Numerical simulation and analysis of multi-scale cavitating flows

Abstract

Cavitating flows include vapour structures with a wide range of different length scales, from micro-bubbles to large cavities. The correct estimation of small-scale cavities can be as important as that of large-scale structures, because cavitation inception as well as the resulting noise, erosion and strong vibrations occur at small time and length scales. In this study, a multi-scale cavitating flow around a sharp-edged bluff body is investigated. For numerical analysis, while popular homogeneous mixture models are practical options for large-scale applications, they are normally limited in the representation of small-scale cavities. Therefore, a hybrid cavitation model is developed by coupling a mixture model with a Lagrangian bubble model.

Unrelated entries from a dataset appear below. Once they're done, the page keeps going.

First-principles data

[r2SCAN+rVV10] wurtzite AlN with 12.5% Ca and 12.5% Ge on the cation sublattice, unstressed, disorder represented by a single Al36Ca6Ge6N48 quasirandom cell: mean Born effective charge of N, ⊥ c = -2.58 e, Z*_33(N), mean, with axis 3 along c = -2.68 e
[LAK on r2SCAN geometries] In2O3 in the amorphous state, O atom (bonded to 4 In; 2.17 Å from the defect) at an O vacancy holding two H (charge +2; as one H on metal and a hydroxyl; the missing O was bonded to 4 In; nearest metals In at 2.0 Å, In at 2.3 Å, In at 2.4 Å, In at 3.0 Å and In at 3.7 Å) (remark: such values missed their lab check; a learned potential made the glass): NQCC C_Q for ¹⁷O = -2.39 MHz
[r²SCAN] amorphous multicomponent oxide with In, Ga and Zn cations in a mole ratio of 5:1:6, Zn atom (bonded to 4 O; 3.05 Å from the defect) at interstitial H (charge -1; as H on metal; nearest metals Zn at 1.7 Å, Zn at 1.8 Å, Zn at 2.7 Å, Zn at 3.1 Å and Zn at 3.2 Å) (remark: such values missed their lab check; a learned potential made the glass; usually not the lowest form at this charge): C_Q(⁶⁷Zn) = -21.4 MHz, quadrupolar asymmetry = 0.83
[optB88-vdW//rev-vdW-DF2] surface reaction SiBr2CH3_ads → CH3_ads + SiBr2_ads on TaSi2(10-12), Si termination (remark: not checked against measurements): reaction energy E_rxn, non-interacting separate adsorbates = 0.15 eV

TaOI₂Br (Cm)
functional: r2SCAN+rVV10
V/N: 29.6 Å3/atom

Sc₃TiO₂N₂ (P4/mmm), NM calculation
functional: DFT (r2SCAN)
V/N: 10.7 Å3/atom

ScTaO3S (P-1)
functional: r2SCAN+rVV10
V/N: 13.3 Å3/atom

Mn₂GeWO₆ (P2₁/c)
functional: hybrid DFT (HSE06)
V/N: 10.3 Å3/atom

CuSc₂O₄ (copper scandium oxide) (I4₁/amd)
functional: DFT (r2SCAN)
V/N: 11.8 Å3/atom

Mo₃GaC₂ (molybdenum gallium carbide) (P6₃/mmc)
functional: DFT (r2SCAN)
V/N: 12.1 Å3/atom

Y₇B₃ (yttrium boride) (P3)
functional: DFT (r2SCAN)
V/N: 24.3 Å3/atom

intermetallic Co₅Ga₈ (Pm-3m)
functional: DFT (r2SCAN)
V/N: 13.8 Å3/atom

AgAlS₂ (silver aluminum sulfide) (P3m1)
functional: DFT (r2SCAN)
V/N: 18.3 Å3/atom
observed: volume = 18.14 Å³/atom (diffraction)

intermetallic Fe₂AlSn (P4/mmm)
functional: DFT (r2SCAN)
V/N: 14.9 Å3/atom

intermetallic Sc₂Fe₂CoRu (C2/m)
functional: DFT (r2SCAN)
V/N: 15.0 Å3/atom

BaCo2GeO6 (C2/m)
functional: r2SCAN+U
V/N: 12.7 Å3/atom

Simulation summary

orthorhombic MgPb (Pmma), (100)-oriented surface, 8.0 Å thin film | r2SCAN+rVV10 (remark: doubtful: it includes the strain energy of another functional's geometry) | surface energy γ: 0.52 J m⁻²
InGa2AlP4 (Cm), (010) surface, 3.9 Å film | DFT (r2SCAN) | surface energy γ: 0.64 J m⁻²
monoclinic TaNbP2 (Cm), (010)-oriented surface, 6.6 Å thin film | DFT (r2SCAN) (remark: doubtful: it includes the strain energy of another functional's geometry) | surface energy γ: 2.78 J m⁻²
trigonal Pb2SnS2Se (P3m1), (11-20)-oriented surface, 4.3 Å thin film | DFT-PBE | surface energy γ: 0.14 J m⁻²
orthorhombic Fe2Co (Fmmm), (010)-oriented surface, 7.9 Å thin film | EAM (force field) | surface energy γ: 1.66 J m⁻²
tetragonal MnAu2 (I4/mmm), (001)-oriented surface, 17.2 Å thin film | DFT-PBE (remark: doubtful: it includes the strain energy of another functional's geometry) | surface energy γ: 1.17 J m⁻²
orthorhombic GeSiO4 (C2221), (110)-oriented surface, 15.2 Å thin film | SevenNet-l3i5 (machine-learned potential) | surface energy γ: 0.89 J m⁻²
monoclinic NaOH (P21/m), (010)-oriented surface, 10.1 Å thin film | DFT-PBEsol | surface energy γ: 0.41 J m⁻²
Calculated properties

Within r²SCAN+rVV10, PdGe7Te16 in I-4, No. 82 is found to have a volume of 31.7 Å³/atom.

Within r2SCAN meta-GGA, K2CaWO10P2 in C2, No. 5 is found to have a volume of 15.5 Å³/atom.

Within r2SCAN meta-GGA, SnTi2C MAX phase in P63/mmc, No. 194 is found to have a volume of 14.9 Å³/atom.

In6Pt4Ca in P-6m2, No. 187 was studied in r2SCAN meta-GGA, where its volume equals 20.8 Å³/atom.

NaRh6B4 in P6/mmm was studied in r2SCAN meta-GGA, where its volume equals 13.7 Å³/atom.

VAl20Y11O48 in F222, No. 22 was studied in r2SCAN meta-GGA, where its volume equals 10.7 Å³/atom.

Within r²SCAN+rVV10, Y3HfSb5 in P63/mcm is found to have a volume of 25.7 Å³/atom.

Within r2SCAN meta-GGA, Cu18ScSr17P18 in P-3m1, No. 164 is found to have a volume of 20.4 Å³/atom.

First-principles data

* Rb2PdH6 (space group Fm-3m), +1.6% uniaxial strain along [110], other dimensions held: rSCAN calculated smallest direct gap 3.810 eV
* Al$_{3}$N$_{4}$Sc (space group Amm2), -2.4% uniaxial strain along [010]: mBJ calculated smallest direct gap 4.589 eV
* O$_{4}$Ru (space group I$\bar{4}$2m), at 1.5 GPa: HSE06+D3 calculated smallest direct gap 3.846 eV
* Sn2OFBr (space group Cmme): HSE06 (remark: doubtful: the cell's symmetry or starting geometry may have kept it from a lower structure) calculated smallest direct gap 2.669 eV
* P$_{2}$SnZn (space group P$\bar{4}$m2): LC-ωPBE calculated smallest direct gap 5.863 eV; vs experimental value: P2SnZn (chalcopyrite, I-42d): band gap = 1.6 eV (direct, approximate value)
* MgZnSe2 (space group R-3m), -2.4% biaxial strain in the (10-10) plane: HSE06 calculated smallest direct gap 1.549 eV
* Ge$_{3}$Se$_{2}$Te (space group P2$_{1}$/m): HSE06 calculated smallest direct gap 0.774 eV
* CdSiPSb (space group I212121), on the lattice of CdSiPAs: WC calculated smallest direct gap 0.413 eV
* Br$_{2}$HY (space group P6$_{3}$/mmc): evGW0@PBEsol calculated smallest direct gap 5.529 eV
* BaILuO$_{6}$ (space group P312), +2% biaxial strain in the (0001) plane: PBEsol calculated smallest direct gap 2.108 eV
* KLiO$_{4}$S (space group F$\bar{4}$3m): WC calculated smallest direct gap 5.072 eV
* BrMgSbTe$_{2}$ (space group C2/m), on the lattice of MgSbSe2Br: PBEsol calculated smallest direct gap 0.890 eV
* CN (space group Pnnm), +1% uniaxial strain along [010]: optB88-vdW calculated smallest direct gap 4.623 eV
* WSTe (space group R3m): LDA calculated smallest direct gap 1.425 eV
* CuPS$_{3}$ (space group P4$_{2}$/mnm), +2.4% uniaxial strain along [001]: HSE06 calculated smallest direct gap 2.394 eV; vs experimental value: unstrained CuPS3 (P42/mnm): band gap = 2.2 eV (298 K, UV-vis diffuse reflectance)
* CaThF6 (space group Fm-3m): r2SCAN+D3(BJ) calculated smallest direct gap 7.897 eV
* Be$_{2}$CdHgTe$_{4}$ (space group I$\bar{4}$): DD-r2SCANH calculated smallest direct gap 2.128 eV
* AlAuS$_{4}$Sn (space group I$\bar{4}$): HSE06 calculated smallest direct gap 2.182 eV
* CsRbH2Te2 (space group Pm), on the lattice of CsRbH2Se2: r2SCAN+SOC calculated smallest direct gap 2.367 eV
* La$_{2}$O$_{3}$ (space group R$\bar{3}$c): HSE06 calculated smallest direct gap 5.552 eV; vs experimental value: La2O3 (C-form, Ia-3): optical gap = 5.6 eV (film, onset of strong absorption, UV absorption edge)
* S$_{2}$Zr (space group P2$_{1}$/m): r2SCAN calculated smallest direct gap 1.607 eV
* At$_{2}$HLu (space group P6$_{3}$/mmc), at 4 GPa: HSE06+D3 calculated smallest direct gap 3.389 eV
* MgSe$_{3}$TeZn$_{3}$ (space group Pmm2): MN15-L calculated smallest direct gap 1.854 eV
* Cd3ZnSe3Te (space group Cm), -0.75% uniaxial strain along [100]: DD-RSH-CAM calculated smallest direct gap 1.754 eV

First-principles data

compound, system, method, remark, result
"dried amorphous SiO2, with strained, exposed Si and 1.4 free OH per nm²", "C atom (bonded to 2 H and 2 C; C-C 1.51 to 1.53 Å) of intact adsorbed BuOH, coverage 0.69 per nm²", HSE06 ΔSCF on r2SCAN+rVV10 geometries, "not checked against measurements; one small patch, and a learned potential made the glass; the surface is metastable, as it has a lower form", "core-level C 1s binding-energy shift (relative to C bonded to 2 H and 2 C in gaseous BuOH, 1.51 and 1.52 Å from its heavy neighbours) 1.01 eV"
"Si(100)-p(2×2) (clean, buckled dimers)", "C atom (bonded to 2 H, O and C; C-O 1.50 Å, C-C 1.50 Å) of intact adsorbed Si(OEt)4, coverage = 0.85/nm2", HSE06 ΔSCF on r2SCAN+rVV10 geometries, "not checked against measurements; at best metastable, as a reacted form is lower; less sure, as electrons probably drifted into a level that the hole pulls down", "core-level C 1s binding-energy shift (relative to C bonded to 2 H, O and C in gaseous Si(OEt)4) 0.05 eV"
Calculated properties

reaction cyclo[C(CH3)(O)CHCHCHCH]* → (MeCp)* + O* on Ru(0001) by r²SCAN+rVV10//rev-vdW-DF2 (remark: the same calculation in rev-vdW-DF2 missed its lab check) => activation energy from the adsorbed reactant 0.16 eV
the reaction CHCO* → CHC* + O* on Mo(110) by rev-vdW-DF2 (remark: this method missed its lab check) => activation energy from the adsorbed reactant 0.73 eV
surface reaction RhCl(PF3)2_ads → Rh(PF3)2_ads + Cl_ads on Rh(111) with 5.7 × 10¹⁴ cm⁻² of preadsorbed NH, simulation cell of 1.57 nm² in the surface plane by rev-vdW-DF2 (remark: this method missed its lab check on clean surfaces' barriers) => activation energy from the adsorbed reactant 0.42 eV, E_TS − E(gas-phase reactant) -2.69 eV, transition-state energy relative to that on the clean surface, both referenced to the gas phase 0.56 eV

Calculated properties

Calculations on LiHfPtGa (F-43m) with TASK yield a hole effective mass (harmonic mean over directions) of 0.532 m_e.
With DFT-PBEsol, we obtain for Rb2Na4Ag2SO3 (Pm) a hole effective mass (harmonic mean over directions) of 1.887 m_e, a G_VRH of 12.98 GPa, a Hill-averaged Young's modulus of 33.90 GPa, a frequency of the highest optical mode at Γ in the computed cell of 578.1 1/cm, a VRH Poisson's ratio of 0.306 and a polycrystalline P-wave velocity of 3.574 km/s.
With optPBE-vdW, we obtain for BeZn4S4Se (Imm2) a hole effective mass (harmonic mean over directions) of 0.433 m_e.
Calculations on Ba2CaMg6Sb6 (P-31m) with DFT-PBEsol yield a hole effective mass (harmonic mean over directions) of 0.221 m_e, a G_VRH of 25.81 GPa, a Hill-averaged Young's modulus of 63.76 GPa, a frequency of the highest optical mode at Γ in the computed cell of 247.3 1/cm, an enthalpy of mixing ΔH_mix from the P-3m1 end members CaMg2Sb2 and BaMg2Sb2 of 13.16 meV per atom and a VRH Poisson's ratio of 0.235.
Calculations on Pb4CdTeSe4 (I4/m) with DFT (r2SCAN) yield a hole effective mass (harmonic mean over directions) of 0.320 m_e and a frequency of the highest optical mode at Γ in the computed cell of 133.8 1/cm.
With DFT (r2SCAN), we obtain for MgPbAsP (I2_12_12_1) a hole effective mass (harmonic mean over directions) of 0.143 m_e.
With r2SCAN+rVV10+SOC, we obtain for SrGaAlS4 (P4/nbm) a hole effective mass (harmonic mean over directions) of 0.894 m_e.
With DFT (r2SCAN), we obtain for ordered CuAlSe0.5S1.5 (C2) a hole effective mass (harmonic mean over directions) of 0.716 m_e, a frequency of the highest optical mode at Γ in the computed cell of 436.6 1/cm and an enthalpy of mixing ΔH_mix from the I-42d end members CuAlSe2 and CuAlS2 of 5.323 meV per atom.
Within r2SCAN+rVV10 with HSE06 band edges, Ca$_{2}$Ge(100) deposited on BaZrO$_{3}$(100) is found to have a valence-band edge of the film above that of the substrate of 4.41 eV and a conduction-band edge of the film above that of the substrate of 0.42 eV.
Zr$_{3}$GeO$_{8}$(101)/WN(0001) was studied in r2SCAN+rVV10 (remark: an idealized interface; this method failed its lab check), where its relaxed-ion A/C of the interface equals 0.2 m²/F and its relaxed-ion equivalent oxide thickness change ΔEOT equals 0.1 Å.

Task: estimate the optB86b-vdW result for Sb substituting for Sn (site 5 of 7) in Sn7Ge6Si3 (P3m1) (1 in 21).
Answer: DOS within ~0.4 eV of EF 0.209 states/eV per atom

Task: estimate the PBEsol result for Ag substituting for Pt (site 1 of 4) in Sc2Pt9Ni (P4/mmm) (1 in 18).
Answer: DOS within ~0.4 eV of EF 0.972 states/eV per atom and spin polarization near the Fermi level -5.90 %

Simulation summary

1. Li₂PdF₆ (P4₂/mnm, #136): HSE06 computed bandgap 4.3 eV
2. Cs4Cu3O4 (I-4): r2SCAN+rVV10 computed bandgap 0.7 eV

DFT results

DFT (r2SCAN) predicts that tetragonal LaTiMnGe2 in I-4m2 has a Mn–Ge nearest-neighbor distance of 2.60 Å, a Ti–Ge nearest-neighbor distance of 2.60 Å and a La–Ge nearest-neighbor distance of 3.25 Å. DFT (r2SCAN) gives orthorhombic TaNbPd2B2 in Amm2 a free-carrier plasma energy without interband screening of 4.50 eV, a lowest bare plasma energy over all polarisations of 2.83 eV, a first (lowest) plasmon energy of 18.75 eV, an opaque-surface solar absorptance α_sol of 43 %, a daylight transmittance of a 10 nm film of 18 % and a width of the hyperbolic region of 0.00 eV. DFT (r2SCAN) gives monoclinic La3Rh4Ga4 in C2/m a plasma frequency of 3.50 eV, a root mean square (RMS) electron velocity on the Fermi surface of 3.77 ×10⁵ m/s, a resistivity–mean free path product (ρλ) of 15.7 ×10⁻¹⁶ Ω m², a minimum plasma energy ħω_p of 2.44 eV, a maximum Drude plasma frequency of 3.98 eV and a resistivity × MFP along the best axis of 12.4 ×10⁻¹⁶ Ω m². DFT (r2SCAN) predicts that orthorhombic Nb3CoB7 in Cmcm has a real part of the dielectric function at 633 nm of -5.3 and an imaginary part of the dielectric function at 633 nm of 26.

The Lagrangian model is based on a four-way coupling approach, which includes new submodels, to consider various small-scale phenomena in cavitation dynamics. Additionally, the coupling of the mixture and the Lagrangian models is based on an improved algorithm that is compatible with the flow physics. The numerical analysis provides a detailed description of the multi-scale dynamics of cavities as well as the interactions between vapour structures of various scales and the continuous flow. The results, among others, show that small-scale cavities not only are important at the inception and collapse steps, but also influence the development of large-scale structures. Furthermore, a comparison of the results with those from experiment shows considerable improvements in both predicting the large cavities and capturing the small-scale structures using the hybrid model. More accurate results (compared with the traditional mixture model) can be achieved even with a lower mesh resolution.